A facile, single-step synthesis of flowery shaped, pure/lithium-doped 3D iron oxides

Abstract

The shape-dependent surface properties of iron oxides are being paid increasing attention for their many advanced and synergistic applications. The present investigation deals with the preparation of pure and lithiated 3D iron oxide through a simple and single-step synthesis route. The nano-hierarchical flowers were synthesized by adopting a semi-aqueous ligated system. Here, the reagent played a double role for ligation as well as for precipitation. In the absence of lithium, goethite and ferrihydrite phases were formed, whereas formation of a mixture of hematite and ferrihydrite was observed in its presence, confirming participation of Li in phase transformation of goethite/ferrihydrite to hematite. With the progress of time, flowery shaped nanoparticles developed. Mössbauer spectroscopy revealed Li ion-induced formation of an α-Fe₂O₃ phase.
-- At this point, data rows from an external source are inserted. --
Predictions of a model fitted to DFT for real and hypothetical materials (not simulated directly)

cubic CoFe64Si63 in Pm-3m, (210)-oriented surface | ML-DFT-r2SCAN | WF: 4.67 eV
orthorhombic InLa4Ge3 in Pmm2 | ML-DFT-r2SCAN | ΔH_f: -0.87 eV atom⁻¹
Sc3Al10CuGeTe4Se18 in I-4, (100) surface | ML-DFT-r2SCAN | ionisation energy: 5.53 eV
C9H17CoN6 in P-1 | ML-r²SCAN+rVV10 | ΔH_f: -0.05 eV atom⁻¹
a-Si0.92Al0.08O0.07N1.26 | ML-r²SCAN+rVV10 (remark: a learned potential made the glass) | material density: 3.04 g/cm^3
orthorhombic Sn4Pd4IrLi3Ge4 in Amm2 | ML-DFT-HSE06 | estimated VBM–CBM gap: 0.00 eV
monoclinic Ca8As2PbS6 in Cc | ML-r²SCAN+rVV10 | bulk modulus K: 57 GPa
Zr9S2 (001) grown on Au (100) | ML-r²SCAN+rVV10 (remark: this method failed a lab check) | separation work: 4.03 J/m²
amorphous Sb64B31C5 at 2.441 g/cm³ | ML-r²SCAN+rVV10 (remark: a learned potential made the glass) | formation energy per atom (E_form): 0.35 eV atom⁻¹
amorphous Ge24Ga5Te66Se5 | an ML model of a learned potential | mass density ρ_m: 5.24 g/cm^3
Dy5Au2Sb in I4/mcm, tetragonal, Dy/Au site exchange, charge: 0 | ML-DFT-r2SCAN | formation energy of a close antisite pair: 2.27 eV
monoclinic BiIr2Ti2Sb in Pm | ML-DFT-r2SCAN | ε_∞ (r2SCAN): 17.8
a-La2O3-CaO (47.1 mol% La2O3, balance CaO) | ML-r²SCAN+rVV10 (remark: a learned potential made the glass) | elastic modulus: 70 GPa
cubic Al6Ca4PoO12 in I-43m, V_O⁰, O-rich | ML-DFT-r2SCAN | E_f: 6.47 eV
CaAu2O4 in I41/a, La on Ca's site | ML-DD-RSH-CAM (remark: further charges may be stable) | (0/+1) charge transition level above the VBM: 3.53 eV
BaY2Si2O7F2 in P-1, La on Ba's site, in the growth that favours it most | ML-r²SCAN with HSE06 band edges (remark: further charges may be stable) | formation energy for E_F in the middle of the band gap: -0.62 eV
a-Ge69Se18Te13 | ML-r²SCAN+rVV10 (remark: a learned potential made the glass) | formation energy per atom (E_form): 0.08 eV atom⁻¹
Ge/Si0.65625Ge0.21875Sn0.125 heterojunction, (001) orientation, at the in-plane lattice constant of GaAs0.1875P0.8125 | ML-HSE06 + spin-orbit coupling (remark: this method failed a lab check) | hole barrier from Ge into Si0.65625Ge0.21875Sn0.125: 0.38 eV
film of TiFe2 on InGaP2 (001) | ML-DFT-r2SCAN | specific interfacial energy: 1.05 J/m²
monoclinic In2Ca2O5 in C2/m, at 300 K | ML-DFT-r2SCAN | lattice thermal conductivity without isotope scattering: 6.8 W m⁻¹ K⁻¹
trigonal ordered Cs0.5Rb0.5SnP in P3m1 | ML-r²SCAN+rVV10 | bulk modulus K: 32.3 GPa
GaAs1−xSbx (x = 0.5)/CdS1−xTex (x = 0.0625) heterojunction, (110) orientation, at the in-plane lattice constant of Ge | ML-HSE06 + spin-orbit coupling (remark: this method failed a lab check) | electron barrier from GaAs0.5Sb0.5 into CdS0.9375Te0.0625: -0.55 eV
orthorhombic PdCa2SiSe2S2 in Fmm2, V_Si | ML-DFT-HSE06 (remark: further charges may be stable) | acceptor ionization energy (−1/0): 0.90 eV
BaSe (100) grown on YPt3 (100) | ML-r²SCAN+rVV10 (remark: this method failed a lab check) | separation work: 1.63 J/m²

Single-phase hematite was formed on annealing at 500 °C. The Li-doped iron oxide sample has high surface area and has a sharp distribution peak centered at 19.13 nm, showing homogeneity of the pores. On calcination of the sample at 400 °C, the surface area decreased; however, pore size distribution remained unchanged, which was an unusual trend. The annealed sample (500 °C) possessed bimodal (small and large) mesopore distribution. The fluoride adsorption behaviour and magnetic properties of the as-synthesized and annealed Li-doped samples are discussed. Magnetic properties of the samples suggest that incorporation of Li resulted in an increase of coercivity due to stabilization of the domain. The unique surface behaviour of the present samples can be further examined for other high end applications. The present synthesis strategy has the advantage of producing shape-controlled hierarchical materials with tunable surface properties, which promises the further development of other functional materials.